By Leslie Atchley (English '05)
Mink.

Mink.
Photo by Jack Mellott.

The premise behind educational efforts at the Virginia Center for Digital History (VCDH) is simple: teachers are busy people. Large classes, stacks of grading, standardized test preparation — it all adds up to a hectic workload. Teachers want to find new ways to make learning engaging and interactive, says Andy Mink (History, English ’90), VCDH’s director of outreach and education, but they often don’t have the time, energy or resources to be as innovative as they would like.

But by using VCDH’s online historical databases in the classroom, K-12 teachers have the work of historians and academics literally at their fingertips. Instead of teaching the Civil War exclusively from a textbook, high school instructors can have their students read the compelling wartime letters available through the Valley of the Shadow project. Younger students can explore the earliest American settlement through the 3-D panoramic models at Virtual Jamestown.

Founded in 1998 by history professors Edward L. Ayers and William G. Thomas, VCDH has grown from a few initial projects to a dozen digital collections and electronic initiatives available to the public at no cost. Currently all projects deal with topics in American history, especially the South, but the Center hopes to include world history in future projects.

“Most of our sites are driven by historians, so it’s not a matter of us soliciting a project or an idea but rather the other way around,” says Mink. “A historian says, ‘I’ve got all this [information] and I somehow want to make it accessible.’” The historian then works with the Center to create an online database of primary sources. The goal is to make the resources as easily navigable as possible, but some collections, such as Valley of the Shadow, are so complex that teachers seek guidance to best select and implement materials in the classroom.

This is where Mink comes in. He works with teachers and school systems to create lesson plans based on one or several of VCDH’s projects. One challenge he addresses is how to guide students through successful exploration of the sites. “What’s intuitive for college students is not so for an eighth-grader,” Mink says.

VCDH has established a partnership with the Tredegar Civil War Center in Richmond, which is building a new museum on the James River. The two organizations will together create a Web-based teaching companion to complement the exhibitions. “Most of the time kids don’t know what to do when they go to a museum, so we want this online resource to be a way for teachers to show kids what to do before they go,” Mink says. Students might learn, for example, how to read a census record or analyze a battle map.

The Center’s newest collection, Television News in the Civil Rights Era 1950-1970, has quickly become a popular teaching tool in Virginia schools. The project was born when two Roanoke TV stations donated the rights to several hundred hours of nightly news footage to VCDH. Staff members and student workers then “went through with a historian’s eye and partitioned out anything to do with the Civil Rights movement in a local, place-based sense,” says Mink. The clips include speeches by leaders and politicians, interviews with citizens and footage of school desegregation efforts.

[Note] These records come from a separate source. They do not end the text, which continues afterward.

ScInGaN3 [Cc] by r2SCAN meta-GGA → calculated largest energy gap near the Fermi level 2.532 eV, calculated energy separation between the highest filled and lowest empty states 2.532 eV
hexagonal YNiSn(10-10) slab [P-62m], film 18.7 angstroms in thickness by optPBE-vdW (remark: doubtful: it includes the strain energy of another functional's geometry) → specific surface energy 1.42 J m⁻²
orthorhombic SrHN [Cmcm], Se dopant on a N site, sublattice concentration 1/16 by HSE06 hybrid DFT → calculated largest energy gap near the Fermi level 2.178 eV, calculated energy separation between the highest filled and lowest empty states 0.000 eV
rhombohedral VSnO₂ [R-3m] by r2SCAN meta-GGA → V/N 13.5 Å³ per atom
tetragonal TaNbMoMn [P4mm], Fe dopant on a Mn site, sublattice concentration 1/8 by mBEEF (remark: doubtful: it includes the strain energy of another functional's geometry) → ΔE_sub -0.05 eV
monoclinic PdSnSe₄ [P2/m], isolated sheet, 2L by rVV10 → cleavage energy 0.55 J m⁻²
LaY2Cu2Al7 [C2/m], neutral Cu interstitial, 36-atom cell by HSE06 hybrid DFT → density of electronic states g(E) within roughly 0.4 eV on either side of the Fermi level 0.299 states/eV per atom
tetragonal RhPtNiAl₃ [P4mm], neutral antisite Al on the Pt sublattice, 24-atom cell, chemical potentials of the pure elements by WC (remark: doubtful: it includes the strain energy of another functional's geometry) → ΔEf 2.05 eV
tetragonal ordered Ta₀.₂Nb₀.₈ [I4/m] by DFT (PBEsol) → density of electronic states g(E) within roughly 0.2 eV on either side of the Fermi level 1.438 states/eV per atom, isotropic shear modulus μ (Hill approximation) 40.12 GPa, Young's modulus (Voigt–Reuss–Hill average) 112.3 GPa, elastic stiffness constant C11 250.6 GPa, elastic stiffness constant C12 166.5 GPa, elastic stiffness constant C13 144.8 GPa
hexagonal Pt₂Sn₃ [P6₃/mmc], Rh dopant on a Sn site (6-fold site), with 16.7% rhodium by v2-sregTM → density of electronic states g(E) within roughly 0.4 eV on either side of the Fermi level 0.483 states/eV per atom
trigonal ordered Cs₁.₅Na₀.₅MoO₄ [P-3m1], neutral interstitial He atom, 28-atom cell, chemical potentials of the pure elements by HSE06 hybrid DFT → ΔEf 0.40 eV
tetragonal Ag₂TeI₄(100) slab [I4/m], film 12.0 angstroms in thickness by HSE06 hybrid DFT → EA 4.92 eV
tetragonal ordered Sn₀.₁₂₅Ge₀.₂₅Si₀.₆₂₅ [P-42m], neutral antisite Ge on the Si sublattice (next to 4 Si), 32-atom cell, chemical potentials of the pure elements by r2SCAN meta-GGA → ΔEf 0.00 eV
monoclinic RuPtO₄(010) slab [P2₁/c], film 9.0 angstroms in thickness by DFT (PBEsol) → density of electronic states g(E) within roughly 0.2 eV on either side of the Fermi level 0.709 states/eV per atom
tetragonal Rh₃BSn(101) slab [P4/mbm], film 10.2 angstroms in thickness by r2SCAN meta-GGA → average nearest-neighbour interatomic distance 2.141 Å, height difference between the highest and lowest nuclei in the film 9.643 Å, shortest interatomic distance 1.906 Å
Ta₅Mo₂, (001) slab, thickness ≈ 14 Å, indexed as {310} in the underlying cubic cell by DFT (PBEsol) → density of electronic states g(E) within roughly 0.2 eV on either side of the Fermi level 0.853 states/eV per atom
L12 Pt₃In(311) slab, film 7.2 angstroms in thickness by HSE06 hybrid DFT → electron work function 4.90 eV
Lu3Au3Sb4 [I-43d], Hf substituting for Lu, 1 in 12 by PET-OMAD-S (machine-learned potential) → ΔE_sub 1.49 eV
orthorhombic YAlC(110) slab [Cmcm], film 6.5 angstroms in thickness by r2SCAN meta-GGA → electron work function 3.04 eV
orthorhombic Ba₂PdZn₄Ge₃ [C222], Ga dopant on a Zn site (site 3 of 3), sublattice concentration 1/12 by r2SCAN meta-GGA → ΔE_sub -0.18 eV
orthorhombic BaAg(010) slab [Pnma], film 9.7 angstroms in thickness by DFT-LDA → calculated band gap 0.00 eV
orthorhombic GeSiN₂O [Pmm2], P dopant on a N site (next to 1 Ge and 2 Si), sublattice concentration 1/16 by r2SCANh → calculated largest energy gap near the Fermi level 4.522 eV, calculated energy separation between the highest filled and lowest empty states 4.522 eV
1T-ZrTe₂, Pd dopant on a Zr site, sublattice concentration 1/9 by rev-vdW-DF2 → density of electronic states g(E) within roughly 0.4 eV on either side of the Fermi level 0.368 states/eV per atom
tetragonal ordered Ba₀.₅Sr₀.₅MgSi [P4mm], Sb dopant on a Si site (site 2 of 2), sublattice concentration 1/16 by r2SCAN meta-GGA (remark: doubtful) → density of electronic states g(E) within roughly 0.4 eV on either side of the Fermi level 0.207 states/eV per atom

Mink is directing a three-year, $993,060 Teaching History project, which will offer seminars and pay for graduate study for teachers in four school districts in the Roanoke and New River valleys. One summer seminar will focus on the archive, with teachers conducting research and sharing the results with their communities and their students.

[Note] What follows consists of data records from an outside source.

DFT results

r2SCAN+SOC run on Pd3In in P6_3/mmc, (10-10) face, film 9.8 angstroms in thickness (remark: doubtful) finished: D(E) averaged from about 0.2 eV below to about 0.2 eV above E_F = 0.592 states/eV per atom
r2SCAN meta-GGA run on tantalum(V) oxide in Pmmn, Rh on the Ta site (Rh_Ta), dopant: Rh, 12.5% finished: cell spin magnetic moment = 2 Bohr magnetons, largest on-site spin moment = 0.764 Bohr magnetons
HSE06 hybrid DFT run on BaRh2In5, (010) film, about 8 Å thick (on the ordered crystal's own axes), with Ga for the outermost In finished: theoretical band gap E_g = 0.00 eV
HSE06 hybrid DFT run on TaW4MoN6 in P3m1, neutral W vacancy (V_W) (site 3 of 4), 48-atom supercell, referenced to the pure elements (remark: doubtful: it includes the strain energy of another functional's geometry) finished: formation enthalpy = 0.86 eV
DFT-LDA run on ordered GaP0.125As0.5Sb0.375 in Cm, neutral Sb-on-As antisite (Sb_As) (site 2 of 4), 32-atom supercell, referenced to the pure elements (remark: doubtful: it includes the strain energy of another functional's geometry) finished: formation enthalpy = 0.29 eV
HSE06 hybrid DFT run on Hf4Zr2CN5 in C2/m, (010) face, film 4.8 angstroms in thickness finished: theoretical band gap E_g = 0.00 eV
optPBE-vdW run on Ag6InSn in P-6m2, Ga on the Sn site (Ga_Sn), 1-in-6 replacement finished: D(E) averaged from about 0.4 eV below to about 0.4 eV above E_F = 0.306 states/eV per atom
r2SCAN meta-GGA run on ZrVSe4 in P2/m, As on the Se site (As_Se) (next to 1 V and 2 Zr), dopant: As, 6.25% finished: D(E) averaged from about 0.4 eV below to about 0.4 eV above E_F = 0.447 states/eV per atom, spin polarisation of the electronic states near the Fermi level = 56.69 %, cell spin magnetic moment = 4.038 Bohr magnetons, largest on-site spin moment = 1.497 Bohr magnetons
r2SCAN+D3(BJ)-ATM run on Zn2BiVO6 in P-1, As on the O site (As_O) (site 1 of 6), 1-in-24 replacement finished: cell spin magnetic moment = 1 Bohr magnetons, largest on-site spin moment = 0.335 Bohr magnetons
rVV10 run on Bi2Sb2Ga2Te9 in C2/m, 2D form, number of layers: 1 finished: formation energy from the elements = -0.06 eV per atom
vdW-DF-cx run on InCu3O2 in Cmce, (110) surface, 4.6 Å film finished: electron affinity (EA) = 3.52 eV
HSE06 hybrid DFT run on RhPt in R-3m, (10-11) face, film 9.4 angstroms in thickness finished: D(E) averaged from about 0.2 eV below to about 0.2 eV above E_F = 1.006 states/eV per atom
TASK run on Sc3InS6 in R3, As substituting for S (site 2 of 2), 16.7% As finished: cell spin magnetic moment = 1 Bohr magnetons, largest on-site spin moment = 0.398 Bohr magnetons
r2SCAN-L run on Sn3AsTe2 in I4/mmm, (110) face, film 12.1 angstroms in thickness finished: work function Φ = 4.36 eV
r2SCAN meta-GGA run on Ca3Mg2In3 in Immm, (010) face, film 4.9 angstroms in thickness finished: work function Φ = 2.56 eV
r2SCAN meta-GGA run on Hf2Zn3Ga in Fmmm, Mg on the Zn site (Mg_Zn) (site 2 of 2), 1-in-18 replacement finished: energy of substitution = 0.96 eV
r2SCAN+rVV10 run on BaRh2F12 in P-1, neutral F vacancy (V_F) (site 1 of 6), 30-atom supercell, referenced to the pure elements (remark: doubtful: it includes the strain energy of another functional's geometry) finished: formation enthalpy = 2.53 eV
HSE06 hybrid DFT run on Y4Ir2Pd in R-3m, (10-11) surface, 4.1 Å film finished: theoretical band gap E_g = 0.00 eV
DFT (PBEsol) run on U3Bi4 in I-43d, Pb on the Bi site (Pb_Bi), dopant: Pb, 6.25% finished: lattice parameter a = 9.216 Å, mean distance between the dopant and its 9 nearest neighbours = 3.287 Å, relative variation of the volume per atom = 0.001 %
r2SCAN meta-GGA run on TlOCl, I substituting for Cl in a sheet, 1 in 8 (remark: doubtful) finished: electron affinity (EA) = 6.05 eV
r2SCAN meta-GGA run on LaNi2Ga, (10-10)-oriented film, slab thickness of about 11 Å, indexed in the ordered cell, La atoms nearest the surface replaced with Lu finished: D(E) averaged from about 0.2 eV below to about 0.2 eV above E_F = 0.735 states/eV per atom
r2SCAN meta-GGA run on Zr2FeIn in P4/mmm (remark: doubtful: it relaxed to a cell whose proportions differ from the given one's by over 8%) finished: volume per atom = 19.5 Å³ per atom
DFT (PBEsol) run on W8Cr in I4/mmm (remark: without LO-TO splitting) finished: top zone-centre optical mode = 261 1/cm
PBEsol+U run on strontium monouranate in R-3m, Cl on the O site (Cl_O) (10-fold site), 1-in-16 replacement finished: cell spin magnetic moment = 1 Bohr magnetons, largest on-site spin moment = 0.433 Bohr magnetons
optB88-vdW run on Cs2SiH2F4 in C2/m, (010) face, film 8.8 angstroms in thickness finished: VBM depth below vacuum = 5.97 eV
r2SCAN meta-GGA run on Rb4In2S5 in P-1, N on the S site (N_S) (site 3 of 5), dopant: N, 5% finished: cell spin magnetic moment = 1 Bohr magnetons, largest on-site spin moment = 0.785 Bohr magnetons
r2SCAN+SOC run on Ta4Rh5 in I4/mmm, (100) face, film 12.6 angstroms in thickness finished: work function Φ = 4.28 eV
HSE12s run on Ca2VO4, (010)-oriented film, slab thickness of about 14 Å, indexed in the ordered cell, Ca atoms nearest the surface replaced with Pb finished: largest on-site spin moment = 0.868 Bohr magnetons
HSE06 hybrid DFT run on lead(II) selenide in P6_3/mmc finished: volume per atom = 29.5 Å³ per atom; vs measured: PbSe (Fm-3m): volume 28.71 Å³/atom (diffraction)
r2SCAN meta-GGA run on ordered Hf0.5Zr0.5AsS in C2, P on the As site (P_As), 1-in-10 replacement finished: D(E) averaged from about 0.4 eV below to about 0.4 eV above E_F = 0.162 states/eV per atom
r2SCAN+D3(BJ) run on In3Ga3S2Te4 in Cm, 2D form, number of layers: 1 finished: electron effective mass = 0.31 m0
DFT-LDA run on B2 TiRu in Pm-3m, La on the Ti site (La_Ti), dopant: La, 25% finished: D(E) averaged from about 0.4 eV below to about 0.4 eV above E_F = 0.600 states/eV per atom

The television archives are a particularly strong way to foster students’ interest, says Mink, because they are able to watch the events unfold in their own state, in places where they live and visit. “Rather than iconic Rosa Parks and iconic Birmingham, which kids often have a hard time really identifying with, this is a way to provide video images of life during the Jim Crow era, the Civil Rights movement and desegregation of schools in Charlottesville, Norfolk, Danville, Farmville,” said Mink. “It’s really powerful stuff.”